* Exercise prompt
When the line containing "cubic Lu6Al2O, Fm-3m, -, -, DFT" appears in the entries below, begin printing there and stop after the line containing "rhombohedral Ru2GeO, R3m, -, -, DFT"; print each of those lines exactly and no other line.

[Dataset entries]
——————

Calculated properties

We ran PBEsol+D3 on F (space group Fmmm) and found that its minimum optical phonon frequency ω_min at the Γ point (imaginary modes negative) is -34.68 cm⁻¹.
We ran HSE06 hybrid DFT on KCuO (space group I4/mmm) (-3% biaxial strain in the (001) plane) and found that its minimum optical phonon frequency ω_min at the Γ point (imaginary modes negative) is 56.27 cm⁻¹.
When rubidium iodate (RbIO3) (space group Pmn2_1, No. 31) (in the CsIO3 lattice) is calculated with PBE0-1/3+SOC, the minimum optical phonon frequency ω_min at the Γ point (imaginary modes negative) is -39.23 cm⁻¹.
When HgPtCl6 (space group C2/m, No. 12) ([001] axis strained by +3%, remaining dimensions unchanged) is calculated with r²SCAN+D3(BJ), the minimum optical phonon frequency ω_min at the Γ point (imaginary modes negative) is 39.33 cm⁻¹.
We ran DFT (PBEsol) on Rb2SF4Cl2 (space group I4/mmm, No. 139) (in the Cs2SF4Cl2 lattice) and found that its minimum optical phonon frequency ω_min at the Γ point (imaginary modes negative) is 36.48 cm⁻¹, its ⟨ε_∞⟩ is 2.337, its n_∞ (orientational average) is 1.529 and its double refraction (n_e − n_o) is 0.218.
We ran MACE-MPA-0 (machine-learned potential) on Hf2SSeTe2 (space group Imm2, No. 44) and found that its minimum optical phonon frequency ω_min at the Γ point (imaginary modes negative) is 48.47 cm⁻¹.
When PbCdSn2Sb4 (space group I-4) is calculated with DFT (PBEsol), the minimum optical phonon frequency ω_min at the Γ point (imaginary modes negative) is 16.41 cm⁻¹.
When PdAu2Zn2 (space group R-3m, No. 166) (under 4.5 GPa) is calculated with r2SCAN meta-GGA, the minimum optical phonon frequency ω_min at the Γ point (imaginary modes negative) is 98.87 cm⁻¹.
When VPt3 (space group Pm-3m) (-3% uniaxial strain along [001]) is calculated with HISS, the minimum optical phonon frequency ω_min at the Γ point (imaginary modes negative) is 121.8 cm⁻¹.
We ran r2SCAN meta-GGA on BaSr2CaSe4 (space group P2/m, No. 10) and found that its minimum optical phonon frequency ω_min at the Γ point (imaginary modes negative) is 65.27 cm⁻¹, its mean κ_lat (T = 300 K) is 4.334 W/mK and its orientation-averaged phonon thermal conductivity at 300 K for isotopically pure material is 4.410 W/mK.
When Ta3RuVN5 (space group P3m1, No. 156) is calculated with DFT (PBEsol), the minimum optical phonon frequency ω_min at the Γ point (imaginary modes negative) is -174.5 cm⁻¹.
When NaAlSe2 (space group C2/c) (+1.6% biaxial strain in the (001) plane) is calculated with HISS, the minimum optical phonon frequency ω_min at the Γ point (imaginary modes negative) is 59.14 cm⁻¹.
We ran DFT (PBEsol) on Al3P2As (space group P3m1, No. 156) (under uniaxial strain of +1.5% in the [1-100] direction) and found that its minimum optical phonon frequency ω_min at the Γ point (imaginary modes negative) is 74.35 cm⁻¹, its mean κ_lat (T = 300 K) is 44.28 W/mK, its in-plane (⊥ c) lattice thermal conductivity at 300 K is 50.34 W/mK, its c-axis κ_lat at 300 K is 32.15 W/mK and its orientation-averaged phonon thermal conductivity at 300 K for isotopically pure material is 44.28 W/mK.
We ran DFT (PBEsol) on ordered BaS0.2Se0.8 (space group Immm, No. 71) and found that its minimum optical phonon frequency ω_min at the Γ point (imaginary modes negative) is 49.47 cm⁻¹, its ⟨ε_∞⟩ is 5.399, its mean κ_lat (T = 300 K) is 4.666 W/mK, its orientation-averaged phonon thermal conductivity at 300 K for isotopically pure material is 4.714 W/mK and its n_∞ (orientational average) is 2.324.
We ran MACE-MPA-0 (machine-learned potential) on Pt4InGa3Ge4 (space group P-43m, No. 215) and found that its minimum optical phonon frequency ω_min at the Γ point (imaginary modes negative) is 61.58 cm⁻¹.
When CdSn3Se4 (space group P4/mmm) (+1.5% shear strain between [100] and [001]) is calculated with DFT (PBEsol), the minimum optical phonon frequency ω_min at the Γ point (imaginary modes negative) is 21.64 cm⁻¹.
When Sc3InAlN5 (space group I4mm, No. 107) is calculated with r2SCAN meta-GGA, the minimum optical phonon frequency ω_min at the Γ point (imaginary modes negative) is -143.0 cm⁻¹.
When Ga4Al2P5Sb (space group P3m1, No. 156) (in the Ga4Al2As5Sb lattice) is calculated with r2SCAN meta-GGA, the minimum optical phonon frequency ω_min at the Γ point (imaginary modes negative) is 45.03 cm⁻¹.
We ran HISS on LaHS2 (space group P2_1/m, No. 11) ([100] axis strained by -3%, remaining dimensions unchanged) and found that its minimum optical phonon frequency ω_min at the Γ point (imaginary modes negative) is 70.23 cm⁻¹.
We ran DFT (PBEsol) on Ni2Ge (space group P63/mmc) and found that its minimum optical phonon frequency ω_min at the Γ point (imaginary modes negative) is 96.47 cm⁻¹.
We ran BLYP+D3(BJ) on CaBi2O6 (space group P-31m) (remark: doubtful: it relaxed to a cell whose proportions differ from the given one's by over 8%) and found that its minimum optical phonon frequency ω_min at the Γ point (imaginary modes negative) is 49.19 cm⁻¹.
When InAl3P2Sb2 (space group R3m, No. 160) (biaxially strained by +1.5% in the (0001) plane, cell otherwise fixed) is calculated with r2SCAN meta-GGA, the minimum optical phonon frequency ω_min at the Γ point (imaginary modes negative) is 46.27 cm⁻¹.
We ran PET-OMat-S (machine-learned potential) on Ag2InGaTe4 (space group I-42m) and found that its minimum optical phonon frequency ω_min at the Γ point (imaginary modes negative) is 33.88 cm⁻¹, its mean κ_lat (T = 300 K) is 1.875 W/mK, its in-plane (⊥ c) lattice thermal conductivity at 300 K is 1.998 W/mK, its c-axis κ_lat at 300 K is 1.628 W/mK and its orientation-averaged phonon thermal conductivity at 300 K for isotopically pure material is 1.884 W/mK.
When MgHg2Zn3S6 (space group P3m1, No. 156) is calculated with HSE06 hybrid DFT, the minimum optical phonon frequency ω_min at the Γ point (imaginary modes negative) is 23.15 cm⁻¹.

——————

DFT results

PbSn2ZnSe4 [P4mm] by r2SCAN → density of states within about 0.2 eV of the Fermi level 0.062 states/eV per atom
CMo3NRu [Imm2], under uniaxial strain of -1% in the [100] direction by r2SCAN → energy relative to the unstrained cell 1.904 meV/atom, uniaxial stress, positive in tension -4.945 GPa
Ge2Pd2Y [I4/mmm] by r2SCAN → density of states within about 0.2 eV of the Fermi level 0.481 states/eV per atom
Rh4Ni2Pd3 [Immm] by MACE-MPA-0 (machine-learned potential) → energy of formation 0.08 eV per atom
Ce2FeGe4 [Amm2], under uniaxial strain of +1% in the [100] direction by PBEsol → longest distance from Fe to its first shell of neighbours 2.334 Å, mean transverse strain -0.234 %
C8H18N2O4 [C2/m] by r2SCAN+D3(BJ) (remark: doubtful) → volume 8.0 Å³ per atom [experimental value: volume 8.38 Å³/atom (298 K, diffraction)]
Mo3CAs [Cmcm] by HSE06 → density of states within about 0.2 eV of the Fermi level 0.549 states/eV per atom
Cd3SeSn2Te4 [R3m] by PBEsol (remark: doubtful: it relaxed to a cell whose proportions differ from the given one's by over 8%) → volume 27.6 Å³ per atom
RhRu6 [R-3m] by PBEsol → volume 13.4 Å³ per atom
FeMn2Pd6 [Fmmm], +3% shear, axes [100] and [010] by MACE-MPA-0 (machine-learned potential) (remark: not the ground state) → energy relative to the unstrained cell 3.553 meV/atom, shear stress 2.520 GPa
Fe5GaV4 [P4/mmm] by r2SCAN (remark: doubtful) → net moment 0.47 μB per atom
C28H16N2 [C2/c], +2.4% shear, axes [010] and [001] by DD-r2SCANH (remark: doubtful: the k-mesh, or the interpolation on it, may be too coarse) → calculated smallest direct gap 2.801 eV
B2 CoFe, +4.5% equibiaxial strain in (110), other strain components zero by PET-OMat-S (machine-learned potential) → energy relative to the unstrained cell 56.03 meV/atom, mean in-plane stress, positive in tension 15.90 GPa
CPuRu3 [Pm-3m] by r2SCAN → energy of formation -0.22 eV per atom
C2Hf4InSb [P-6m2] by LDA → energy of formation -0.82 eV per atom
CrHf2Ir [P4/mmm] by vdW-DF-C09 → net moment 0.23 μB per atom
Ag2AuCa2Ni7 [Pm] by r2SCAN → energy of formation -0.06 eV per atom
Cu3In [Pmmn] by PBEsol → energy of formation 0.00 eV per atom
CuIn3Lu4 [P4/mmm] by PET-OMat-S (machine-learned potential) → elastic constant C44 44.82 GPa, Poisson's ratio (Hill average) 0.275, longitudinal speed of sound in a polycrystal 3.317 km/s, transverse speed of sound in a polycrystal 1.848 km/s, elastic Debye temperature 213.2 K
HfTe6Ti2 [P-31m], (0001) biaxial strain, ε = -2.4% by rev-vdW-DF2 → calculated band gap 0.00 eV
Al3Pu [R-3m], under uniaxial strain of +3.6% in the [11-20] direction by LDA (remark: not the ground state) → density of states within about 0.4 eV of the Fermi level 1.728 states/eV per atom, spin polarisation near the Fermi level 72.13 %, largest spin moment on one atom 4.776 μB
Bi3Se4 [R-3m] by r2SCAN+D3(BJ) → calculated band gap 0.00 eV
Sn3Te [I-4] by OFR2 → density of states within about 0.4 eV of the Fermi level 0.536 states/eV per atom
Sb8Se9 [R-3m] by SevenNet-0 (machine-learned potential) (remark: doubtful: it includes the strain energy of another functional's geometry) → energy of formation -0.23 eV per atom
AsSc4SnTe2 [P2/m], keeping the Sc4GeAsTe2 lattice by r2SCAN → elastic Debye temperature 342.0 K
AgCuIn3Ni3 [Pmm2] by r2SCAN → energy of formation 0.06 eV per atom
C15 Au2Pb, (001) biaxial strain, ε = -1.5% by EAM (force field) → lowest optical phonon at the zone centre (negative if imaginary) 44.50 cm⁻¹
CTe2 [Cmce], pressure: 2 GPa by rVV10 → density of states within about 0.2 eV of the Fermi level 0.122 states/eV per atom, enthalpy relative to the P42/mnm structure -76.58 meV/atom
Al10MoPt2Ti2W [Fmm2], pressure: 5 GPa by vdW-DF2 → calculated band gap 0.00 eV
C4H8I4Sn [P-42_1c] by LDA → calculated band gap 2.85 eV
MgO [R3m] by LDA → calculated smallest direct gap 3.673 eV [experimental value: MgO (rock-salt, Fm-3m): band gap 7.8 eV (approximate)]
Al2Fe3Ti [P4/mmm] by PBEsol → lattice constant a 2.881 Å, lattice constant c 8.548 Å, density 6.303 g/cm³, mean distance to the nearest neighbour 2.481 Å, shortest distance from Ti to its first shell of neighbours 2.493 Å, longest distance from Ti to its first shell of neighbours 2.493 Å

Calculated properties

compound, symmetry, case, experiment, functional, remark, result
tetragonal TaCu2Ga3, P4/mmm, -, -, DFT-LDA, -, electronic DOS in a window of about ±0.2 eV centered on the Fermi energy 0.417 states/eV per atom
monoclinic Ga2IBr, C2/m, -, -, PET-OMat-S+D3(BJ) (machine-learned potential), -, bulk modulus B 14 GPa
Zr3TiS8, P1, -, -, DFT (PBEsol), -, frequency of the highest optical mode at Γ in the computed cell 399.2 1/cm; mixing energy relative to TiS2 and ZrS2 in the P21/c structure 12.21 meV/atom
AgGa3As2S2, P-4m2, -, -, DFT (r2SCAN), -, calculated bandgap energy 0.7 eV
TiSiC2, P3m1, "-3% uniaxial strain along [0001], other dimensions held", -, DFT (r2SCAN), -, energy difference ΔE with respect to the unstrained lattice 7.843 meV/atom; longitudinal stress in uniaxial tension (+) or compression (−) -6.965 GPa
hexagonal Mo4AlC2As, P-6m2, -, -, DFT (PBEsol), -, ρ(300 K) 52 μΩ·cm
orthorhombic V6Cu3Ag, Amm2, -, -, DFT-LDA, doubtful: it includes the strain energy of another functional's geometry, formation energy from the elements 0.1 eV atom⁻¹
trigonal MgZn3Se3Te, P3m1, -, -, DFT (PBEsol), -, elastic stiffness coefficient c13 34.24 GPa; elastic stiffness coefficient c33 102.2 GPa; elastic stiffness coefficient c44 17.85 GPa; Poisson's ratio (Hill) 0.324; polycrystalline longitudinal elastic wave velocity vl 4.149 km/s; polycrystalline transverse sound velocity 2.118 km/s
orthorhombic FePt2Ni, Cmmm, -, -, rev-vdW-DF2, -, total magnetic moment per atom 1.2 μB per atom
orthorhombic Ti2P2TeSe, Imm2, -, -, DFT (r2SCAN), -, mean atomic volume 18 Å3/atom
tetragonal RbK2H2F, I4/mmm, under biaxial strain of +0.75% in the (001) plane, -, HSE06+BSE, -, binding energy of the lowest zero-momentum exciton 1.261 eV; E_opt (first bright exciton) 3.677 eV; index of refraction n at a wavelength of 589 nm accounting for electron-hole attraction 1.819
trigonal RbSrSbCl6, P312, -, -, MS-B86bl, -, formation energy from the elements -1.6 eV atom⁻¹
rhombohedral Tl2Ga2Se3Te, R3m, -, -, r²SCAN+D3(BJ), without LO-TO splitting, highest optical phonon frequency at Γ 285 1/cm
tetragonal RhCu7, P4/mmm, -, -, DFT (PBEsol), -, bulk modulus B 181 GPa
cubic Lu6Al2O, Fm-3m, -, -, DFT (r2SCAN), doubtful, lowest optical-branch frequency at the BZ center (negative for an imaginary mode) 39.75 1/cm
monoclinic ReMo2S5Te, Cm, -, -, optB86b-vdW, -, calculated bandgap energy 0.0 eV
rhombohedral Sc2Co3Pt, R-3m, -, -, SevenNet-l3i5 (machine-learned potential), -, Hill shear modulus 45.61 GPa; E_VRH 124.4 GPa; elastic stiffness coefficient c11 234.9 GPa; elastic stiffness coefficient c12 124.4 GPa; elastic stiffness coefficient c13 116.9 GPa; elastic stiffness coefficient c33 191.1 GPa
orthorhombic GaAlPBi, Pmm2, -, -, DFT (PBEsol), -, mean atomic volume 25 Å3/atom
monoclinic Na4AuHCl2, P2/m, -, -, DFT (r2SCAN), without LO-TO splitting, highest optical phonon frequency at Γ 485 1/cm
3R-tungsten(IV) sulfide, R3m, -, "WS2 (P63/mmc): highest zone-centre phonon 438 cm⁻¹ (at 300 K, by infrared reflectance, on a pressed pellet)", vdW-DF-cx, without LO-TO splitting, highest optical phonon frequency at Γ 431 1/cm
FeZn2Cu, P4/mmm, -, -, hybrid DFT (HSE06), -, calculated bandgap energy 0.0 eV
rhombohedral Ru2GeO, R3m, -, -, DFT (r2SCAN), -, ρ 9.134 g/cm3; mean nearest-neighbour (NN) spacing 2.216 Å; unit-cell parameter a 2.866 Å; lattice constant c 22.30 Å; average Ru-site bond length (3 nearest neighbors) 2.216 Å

——————

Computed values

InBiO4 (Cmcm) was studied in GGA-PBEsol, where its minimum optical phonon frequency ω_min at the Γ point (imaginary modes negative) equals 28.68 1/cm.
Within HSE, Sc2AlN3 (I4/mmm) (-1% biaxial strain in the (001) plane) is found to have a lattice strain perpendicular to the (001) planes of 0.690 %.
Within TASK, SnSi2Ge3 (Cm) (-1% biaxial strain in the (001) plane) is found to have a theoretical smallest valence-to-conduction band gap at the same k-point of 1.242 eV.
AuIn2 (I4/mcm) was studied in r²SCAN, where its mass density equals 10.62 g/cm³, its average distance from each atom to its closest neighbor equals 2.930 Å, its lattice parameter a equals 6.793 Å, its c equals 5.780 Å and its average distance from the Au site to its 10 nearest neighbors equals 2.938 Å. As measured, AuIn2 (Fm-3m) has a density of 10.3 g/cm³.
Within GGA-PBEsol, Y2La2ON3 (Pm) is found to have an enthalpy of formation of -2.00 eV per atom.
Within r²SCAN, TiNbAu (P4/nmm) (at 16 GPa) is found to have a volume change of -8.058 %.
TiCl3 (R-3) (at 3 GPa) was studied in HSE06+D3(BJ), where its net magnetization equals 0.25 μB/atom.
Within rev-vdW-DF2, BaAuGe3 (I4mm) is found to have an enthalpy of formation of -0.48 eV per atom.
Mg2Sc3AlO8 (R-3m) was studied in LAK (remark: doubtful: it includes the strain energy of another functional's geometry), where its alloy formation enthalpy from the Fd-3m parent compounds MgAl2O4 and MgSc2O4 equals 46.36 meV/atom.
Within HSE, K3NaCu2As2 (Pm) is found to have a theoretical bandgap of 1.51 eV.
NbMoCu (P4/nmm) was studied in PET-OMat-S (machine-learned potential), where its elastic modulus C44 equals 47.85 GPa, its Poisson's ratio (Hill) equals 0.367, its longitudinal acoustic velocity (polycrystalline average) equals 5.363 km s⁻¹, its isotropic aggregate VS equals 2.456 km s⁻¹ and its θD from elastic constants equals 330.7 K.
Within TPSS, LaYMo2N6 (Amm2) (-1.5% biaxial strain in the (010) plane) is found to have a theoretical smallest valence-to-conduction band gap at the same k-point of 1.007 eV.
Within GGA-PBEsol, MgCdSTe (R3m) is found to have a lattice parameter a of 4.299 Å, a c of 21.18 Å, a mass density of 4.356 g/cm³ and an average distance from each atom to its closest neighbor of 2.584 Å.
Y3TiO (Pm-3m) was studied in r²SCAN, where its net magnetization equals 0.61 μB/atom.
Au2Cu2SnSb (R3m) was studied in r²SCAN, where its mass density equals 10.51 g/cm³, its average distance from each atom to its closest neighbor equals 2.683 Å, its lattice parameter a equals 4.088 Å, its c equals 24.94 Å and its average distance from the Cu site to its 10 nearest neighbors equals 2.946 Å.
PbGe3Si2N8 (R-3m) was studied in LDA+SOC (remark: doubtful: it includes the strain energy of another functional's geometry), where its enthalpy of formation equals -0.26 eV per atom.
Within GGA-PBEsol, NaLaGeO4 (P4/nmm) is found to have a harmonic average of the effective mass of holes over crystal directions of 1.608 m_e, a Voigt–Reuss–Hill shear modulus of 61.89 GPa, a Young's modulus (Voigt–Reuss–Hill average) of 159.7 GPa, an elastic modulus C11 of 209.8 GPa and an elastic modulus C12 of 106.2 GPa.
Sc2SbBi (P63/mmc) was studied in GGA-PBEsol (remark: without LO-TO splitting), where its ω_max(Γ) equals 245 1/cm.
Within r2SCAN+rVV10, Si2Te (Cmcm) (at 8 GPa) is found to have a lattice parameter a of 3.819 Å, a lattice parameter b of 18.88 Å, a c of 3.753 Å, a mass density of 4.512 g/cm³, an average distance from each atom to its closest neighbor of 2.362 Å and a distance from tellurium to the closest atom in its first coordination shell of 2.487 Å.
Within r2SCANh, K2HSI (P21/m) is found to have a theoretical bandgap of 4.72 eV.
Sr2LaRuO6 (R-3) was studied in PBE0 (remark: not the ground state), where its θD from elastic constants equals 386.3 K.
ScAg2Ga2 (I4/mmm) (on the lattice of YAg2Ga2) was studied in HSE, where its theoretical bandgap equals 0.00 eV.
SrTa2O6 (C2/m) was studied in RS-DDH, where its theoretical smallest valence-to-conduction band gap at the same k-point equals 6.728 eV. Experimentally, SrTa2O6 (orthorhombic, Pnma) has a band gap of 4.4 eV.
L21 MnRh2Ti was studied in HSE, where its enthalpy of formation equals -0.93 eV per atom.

——————

* Response to this exercise
cubic Lu6Al2O, Fm-3m, -, -, DFT (r2SCAN), doubtful, lowest optical-branch frequency at the BZ center (negative for an imaginary mode) 39.75 1/cm
monoclinic ReMo2S5Te, Cm, -, -, optB86b-vdW, -, calculated bandgap energy 0.0 eV
rhombohedral Sc2Co3Pt, R-3m, -, -, SevenNet-l3i5 (machine-learned potential), -, Hill shear modulus 45.61 GPa; E_VRH 124.4 GPa; elastic stiffness coefficient c11 234.9 GPa; elastic stiffness coefficient c12 124.4 GPa; elastic stiffness coefficient c13 116.9 GPa; elastic stiffness coefficient c33 191.1 GPa
orthorhombic GaAlPBi, Pmm2, -, -, DFT (PBEsol), -, mean atomic volume 25 Å3/atom
monoclinic Na4AuHCl2, P2/m, -, -, DFT (r2SCAN), without LO-TO splitting, highest optical phonon frequency at Γ 485 1/cm
3R-tungsten(IV) sulfide, R3m, -, "WS2 (P63/mmc): highest zone-centre phonon 438 cm⁻¹ (at 300 K, by infrared reflectance, on a pressed pellet)", vdW-DF-cx, without LO-TO splitting, highest optical phonon frequency at Γ 431 1/cm
FeZn2Cu, P4/mmm, -, -, hybrid DFT (HSE06), -, calculated bandgap energy 0.0 eV
rhombohedral Ru2GeO, R3m, -, -, DFT (r2SCAN), -, ρ 9.134 g/cm3; mean nearest-neighbour (NN) spacing 2.216 Å; unit-cell parameter a 2.866 Å; lattice constant c 22.30 Å; average Ru-site bond length (3 nearest neighbors) 2.216 Å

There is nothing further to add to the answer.